[Intel-gfx] [PATCH 4/4] drm/i915: expose rcs topology through discovery uAPI
Lionel Landwerlin
lionel.g.landwerlin at intel.com
Fri Nov 10 16:37:33 UTC 2017
On 09/11/17 17:34, Tvrtko Ursulin wrote:
>
> On 08/11/2017 16:22, Lionel Landwerlin wrote:
>> With the introduction of asymetric slices in CNL, we cannot rely on
>> the previous SUBSLICE_MASK getparam. Here we introduce a more detailed
>> way of querying the Gen's GPU topology that doesn't aggregate numbers.
>>
>> This is essential for monitoring parts of the GPU with the OA unit,
>> because counters need to be normalized to the number of
>> EUs/subslices/slices.
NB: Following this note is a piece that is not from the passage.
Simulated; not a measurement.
{"material": "YNi2Ge2", "space_group": "I4/mmm (139)", "method": "Plane-wave PAW DFT in our DFT code, on a perfect, fully ordered crystal, which may really be disordered, or stable only at another pressure or temperature. The main method, r²SCAN, relaxed it at 0 K within its space group, and searched its primitive cell for a lower electronic or magnetic state. Its Fermi surface is in r²SCAN, PBEsol, LAK (the meta-GGA of Lebeda, Aschebrock and Kümmel), HSE06 and r²SCAN with spin–orbit coupling, all from that structure and any moments, with no further search. Spin–orbit coupling is left out unless it's named. The interpolated bands were cut into sheets at a row of energies, for a thermal mean at 295 K, and Chambers's formula was summed over the electrons' semiclassical orbits on them, without magnetic breakdown. Except in any section on phonons, the scattering isn't calculated. Every state is assumed to have either the same mean free path λ or the same relaxation time, whose size then cancels from the weak-field Hall coefficient. In r²SCAN with spin–orbit coupling the sheets are the program's coarser ones, since the run with the usual ones failed.", "definitions": "The Hall tensor R is that of E = (R B) × J, and is negative for electrons. Its mean is a third of its trace. The Hall density is 1/|eR|, from that mean, and counts the carriers only for a single round pocket. ρλ is the resistivity times an equal path, and its mean is that of the mean conductivity. The Hall mobility is the size of the mean R over the mean resistivity, so in an anisotropic metal it mixes directions. It's left out where the anisotropy is extreme, or puts it above the mobility for every choice of axes. The ballistic conductance is per area of the named plane. x lies along a, y in the plane of a and b, and z at right angles to both.", "tests": "Our tests, as shares of a Hall tensor's largest component (or of 0.5e-10 m³/C, if that is more), for assumed scattering: in the main method, finer meshes and sheets moved 4,153 metals' tensors at 0 K by a median 0.2%, nine in ten by 1% or less, and the worst by 56%. Coarser sheets, which stand in where the usual ones fail, moved about 60 mostly small cells' at 295 K by a median of under 1% (the larger ones' by under 2%), and by up to 13%, but for 145% in the most anisotropic. In PBEsol, VASP with BoltzTraP2 repeated 128 cells of up to 8 atoms within a median 3% for equal paths and 5% for equal times, though a tenth were over about 20% off, and the worst 74%. The finer settings moved the mean transverse magnetoresistance at 100 T nm by a median 0.3% of itself and up to 10%, and the coarser ones by up to 7%, where it's over 0.001%. HSE06's k-mesh is twice as coarse as the others', and neither it nor the phonons' meshes were tested.", "lab_check": "Our Hall coefficients missed their lab check, which was fixed beforehand for equal paths. In 15 nonmagnetic compounds at room temperature, two of them silicides and none an aluminide, the main method's differed from the measured ones by a median 61%, with one sign wrong, and 5 of 14 elements' signs were wrong too. For equal times the compounds' differed by 56%, with no sign wrong. With the phonons' own scattering they differed by 39%, with no sign wrong, in the 14 that gave a value. Most of the measurements are of films or were read off figures, and three doubtful ones were left out. Other studies of three of our worst misses, which we looked for only afterwards, differ from those used by up to tenfold and lie nearer to ours, so these figures may overstate our errors up to twofold.", "series": ["Crystals in I4/mmm with 2 Ge, 2 Ni and 1 X in the primitive cell: Hall coefficients", "Crystals in I4/mmm with 2 Ge, 1 Y and 2 X in the primitive cell: Hall coefficients", "Crystals in I4/mmm with 2 Ni, 1 Y and 2 X in the primitive cell: Hall coefficients"], "doubts": ["Some of these results are doubtful; see the notes after them."], "with_the_phonons'_scattering": "Its phonons weren't calculated, so its stability is unchecked too.", "Hall_coefficient_at_295_K_for_assumed_scattering_1e-10_m3_C": {"r²SCAN": {"equal_mean_free_paths": {"field along a": 0.935, "field along c": -1.04, "mean": 0.277}, "equal_relaxation_times": {"field along a": 2.09, "field along c": -1.2, "mean": 0.993}}, "PBEsol": {"equal_mean_free_paths": {"field along a": 0.957, "field along c": -0.916, "mean": 0.333}, "equal_relaxation_times": {"field along a": 2.04, "field along c": -1.13, "mean": 0.979}}, "LAK": {"equal_mean_free_paths": {"field along a": 0.933, "field along c": -0.876, "mean": 0.33}, "equal_relaxation_times": {"field along a": 2.1, "field along c": -1.09, "mean": 1.03}}, "HSE06": {"equal_mean_free_paths": {"field along a": 0.768, "field along c": -1.05, "mean": 0.16}, "equal_relaxation_times": {"field along a": 1.91, "field along c": -0.985, "mean": 0.948}}, "r²SCAN with spin–orbit coupling": {"equal_mean_free_paths": {"field along a": 0.897, "field along c": -1.05, "mean": 0.248}, "equal_relaxation_times": {"field along a": 2.14, "field along c": -1.13, "mean": 1.05}}}, "its_mean_for_equal_paths": {"sign": "All 5 methods with a value have it positive, though they share that assumption.", "range_across_methods_1e-10_m3_C": 0.173, "as_percent_of_their_mean_size": 64.0}, "from_that_mean": {"r²SCAN": {"sign": "as of holes", "Hall_density_1e22_per_cm3": 22.5, "Hall_density_per_atom": 3.58, "Hall_mobility_for_each_nm_of_path_cm2_V_s": 0.248}, "PBEsol": {"sign": "as of holes", "Hall_density_1e22_per_cm3": 18.7, "Hall_density_per_atom": 2.98, "Hall_mobility_for_each_nm_of_path_cm2_V_s": 0.301}, "LAK": {"sign": "as of holes", "Hall_density_1e22_per_cm3": 18.9, "Hall_density_per_atom": 3.01, "Hall_mobility_for_each_nm_of_path_cm2_V_s": 0.296}, "HSE06": {"sign": "as of holes", "Hall_density_1e22_per_cm3": 38.9, "Hall_density_per_atom": 6.19, "Hall_mobility_for_each_nm_of_path_cm2_V_s": 0.146}, "r²SCAN with spin–orbit coupling": {"sign": "as of holes", "Hall_density_1e22_per_cm3": 25.2, "Hall_density_per_atom": 4.01, "Hall_mobility_for_each_nm_of_path_cm2_V_s": 0.221}}, "by_band_in_r²SCAN_for_equal_paths": {"about": "The bands near the Fermi level, upwards in energy, but for those with next to no part. Two that a screw axis sticks together on a face of the zone count as one.", "bands": [{"percent_of_the_conductivity": 24.6, "part_of_the_mean_Hall_coefficient_1e-10_m3_C": 1.43}, {"percent_of_the_conductivity": 51.3, "part_of_the_mean_Hall_coefficient_1e-10_m3_C": -0.452}, {"percent_of_the_conductivity": 24.1, "part_of_the_mean_Hall_coefficient_1e-10_m3_C": -0.701}]}, "magnetoresistance": {"about": "The rise of the resistivity in a field, in % and to no finer than 0.001, for equal paths. It depends only on the field times the path. A mean is over fields and currents along x, y and z. These values have no lab check.", "transverse_mean": {"r²SCAN": {"100 T nm": 0.92, "1000 T nm": 20.0}, "PBEsol": {"100 T nm": 0.92, "1000 T nm": 21.0}, "LAK": {"100 T nm": 0.94, "1000 T nm": 21.0}, "HSE06": {"100 T nm": 0.95, "1000 T nm": 20.0}, "r²SCAN with spin–orbit coupling": {"100 T nm": 0.85, "1000 T nm": 20.0}}, "longitudinal_mean": {"r²SCAN": {"100 T nm": 0.44, "1000 T nm": 9.1}, "PBEsol": {"100 T nm": 0.45, "1000 T nm": 9.5}, "LAK": {"100 T nm": 0.46, "1000 T nm": 9.6}, "HSE06": {"100 T nm": 0.47, "1000 T nm": 9.6}, "r²SCAN with spin–orbit coupling": {"100 T nm": 0.4, "1000 T nm": 8.8}}, "in_r²SCAN_at_100_T_nm": {"field along x": {"current along x": 0.39, "current along y": 0.66, "current along z": 1.4}, "field along y": {"current along x": 0.66, "current along y": 0.39, "current along z": 1.4}, "field along z": {"current along x": 0.68, "current along y": 0.68, "current along z": 0.54}}}, "Fermi_surface": {"r²SCAN": {"rho_lambda_1e-16_ohm_m2": {"along a": 12.4, "along c": 9.4, "mean": 11.2}, "mean_speed_1e5_m_s": 5.48, "ballistic_conductance_1e15_S_m2": {"(001)": 0.713, "(100)": 0.621, "(110)": 0.603, "(101)": 0.664, "(111)": 0.63}}, "PBEsol": {"rho_lambda_1e-16_ohm_m2": {"along a": 12.4, "along c": 9.15, "mean": 11.1}, "mean_speed_1e5_m_s": 5.22, "ballistic_conductance_1e15_S_m2": {"(001)": 0.73, "(100)": 0.622, "(110)": 0.605, "(101)": 0.669, "(111)": 0.635}}, "LAK": {"rho_lambda_1e-16_ohm_m2": {"along a": 12.3, "along c": 9.42, "mean": 11.2}, "mean_speed_1e5_m_s": 5.44, "ballistic_conductance_1e15_S_m2": {"(001)": 0.713, "(100)": 0.624, "(110)": 0.605, "(101)": 0.667, "(111)": 0.631}}, "HSE06": {"rho_lambda_1e-16_ohm_m2": {"along a": 12.6, "along c": 8.71, "mean": 11.0}, "mean_speed_1e5_m_s": 7.35, "ballistic_conductance_1e15_S_m2": {"(001)": 0.763, "(100)": 0.626, "(110)": 0.606, "(101)": 0.67, "(111)": 0.63}}, "r²SCAN with spin–orbit coupling": {"rho_lambda_1e-16_ohm_m2": {"along a": 12.4, "along c": 9.49, "mean": 11.2}, "mean_speed_1e5_m_s": 5.43, "ballistic_conductance_1e15_S_m2": {"(001)": 0.708, "(100)": 0.619, "(110)": 0.602, "(101)": 0.662, "(111)": 0.629}}}, "at_0_K": {"Hall_coefficient_1e-10_m3_C": {"r²SCAN": {"equal_mean_free_paths": {"field along a": 0.894, "field along c": -1.37, "mean": 0.139}, "equal_relaxation_times": {"field along a": 2.13, "field along c": -1.29, "mean": 0.992}}}, "largest_change_of_a_component_with_finer_meshes_and_sheets_in_r²SCAN": {"equal_mean_free_paths": {"1e-10_m3_C": 0.001, "percent_of_the_largest_component": 0.1}, "equal_relaxation_times": {"1e-10_m3_C": 0.0, "percent_of_the_largest_component": 0.0}}}, "copper_calculated_likewise": {"Hall_coefficient_at_295_K_1e-10_m3_C": {"with_the_phonons'_scattering": {"r²SCAN": -0.399, "PBEsol": -0.389, "RPBE": -0.477}, "equal_mean_free_paths": {"r²SCAN": -0.357, "PBEsol": -0.358, "LAK": -0.35, "HSE06": -0.375}, "equal_relaxation_times": {"r²SCAN": -0.452, "PBEsol": -0.453, "LAK": -0.444, "HSE06": -0.472}}, "transverse_magnetoresistance_at_100_T_nm_percent": {"r²SCAN": 0.027, "PBEsol": 0.027, "LAK": 0.027, "HSE06": 0.028}}, "structure_in_r²SCAN": {"conventional_cell": {"lengths_A": [4.0383, 4.0383, 9.7522], "angles_deg": [90.0, 90.0, 90.0]}, "primitive_vectors_A": [[-2.0191, 2.0191, 4.8761], [2.0191, -2.0191, 4.8761], [2.0191, 2.0191, -4.8761]], "fractional_sites": [["Y", 0.0, 0.0, 0.0], ["Ni", 0.75, 0.25, 0.5], ["Ni", 0.25, 0.75, 0.5], ["Ge", 0.3706, 0.3706, 0.0], ["Ge", 0.6294, 0.6294, 0.0]]}, "notes_on_the_results": {"doubts": ["In HSE06 the program warned of a possible lower state, with a gap or unpaired spins, though true metals can get that warning too. None was searched for.", "In r²SCAN its bands' parts of the mean Hall coefficient for equal paths nearly cancel, so unequal scattering could change even its sign."]}, "run_times": ["r²SCAN relaxation of the crystal, with a search for lower electronic states, in our DFT code (5 atoms): 286 s on 32 vCPUs (Intel Xeon).", "r²SCAN Fermi sheets at 295 K, with their orbits in a magnetic field, in our DFT code (5 atoms): 476 s on 16 vCPUs (AMD EPYC 9755).", "r²SCAN Fermi sheets at 0 K, with their orbits in a magnetic field, in our DFT code, 2 runs (5 atoms): 28 to 90 s each on 16 vCPUs (AMD EPYC 9755).", "PBEsol Fermi sheets at 295 K, with their orbits in a magnetic field, in our DFT code (5 atoms): 242 s on 16 vCPUs (AMD EPYC 9755).", "LAK Fermi sheets at 295 K, with their orbits in a magnetic field, in our DFT code (5 atoms): 163 s on 16 vCPUs (Intel Xeon).", "HSE06 Fermi sheets at 295 K, with their orbits in a magnetic field, in our DFT code (5 atoms): 131 s on 16 vCPUs (AMD EPYC).", "r²SCAN with spin–orbit coupling Fermi sheets at 295 K, with their orbits in a magnetic field, in our DFT code, 2 runs (5 atoms): 63 to 157 s each on 16 vCPUs (Intel Xeon)."]}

The current aggregated numbers like EU_TOTAL do
>> not gives us sufficient information.
>>
>> This change introduce a new way to query properties of the GPU, making
>> room for new queries (some media related topology could be exposed in
>> the future).
>>
>> As a bonus we can draw representations of the GPU :
>>
>> https://imgur.com/a/vuqpa
>>
>> Signed-off-by: Lionel Landwerlin <lionel.g.landwerlin at intel.com>
>> ---
>> drivers/gpu/drm/i915/intel_query_info.c | 64
>> +++++++++++++++++++++++++++++++++
>> include/uapi/drm/i915_drm.h | 55
>> ++++++++++++++++++++++++++++
>> 2 files changed, 119 insertions(+)
>>
>> diff --git a/drivers/gpu/drm/i915/intel_query_info.c
>> b/drivers/gpu/drm/i915/intel_query_info.c
>> index 21434c393582..45c5b29e0988 100644
>> --- a/drivers/gpu/drm/i915/intel_query_info.c
>> +++ b/drivers/gpu/drm/i915/intel_query_info.c
>> @@ -25,6 +25,68 @@
>> #include "i915_drv.h"
>> #include <uapi/drm/i915_drm.h>
>> +static int query_info_rcs_topology(struct drm_i915_private *dev_priv,
>> + struct drm_i915_query_info *args)
>> +{
>> + const struct sseu_dev_info *sseu = &INTEL_INFO(dev_priv)->sseu;
>> + struct drm_i915_rcs_topology_info __user *user_topology =
>> + u64_to_user_ptr(args->info_ptr);
>> + struct drm_i915_rcs_topology_info topology;
>> + u32 data_size, total_size;
>> + const u8 *data = NULL;
>> + int ret;
>> +
>> + /* Not supported on gen < 8. */
>> + if (sseu->max_slices == 0)
>> + return -ENODEV;
>> +
>> + switch (args->query_params[0]) {
>> + case I915_RCS_TOPOLOGY_SLICE:
>> + topology.params[0] = sseu->max_slices;
>> + data_size = sizeof(sseu->slice_mask);
>> + data = &sseu->slice_mask;
>
> Regardless of the solution, you will need to translate the internal
> kernel data into something strictly defined in the uAPI headers,
> otherwise we leak internal organization into ABI.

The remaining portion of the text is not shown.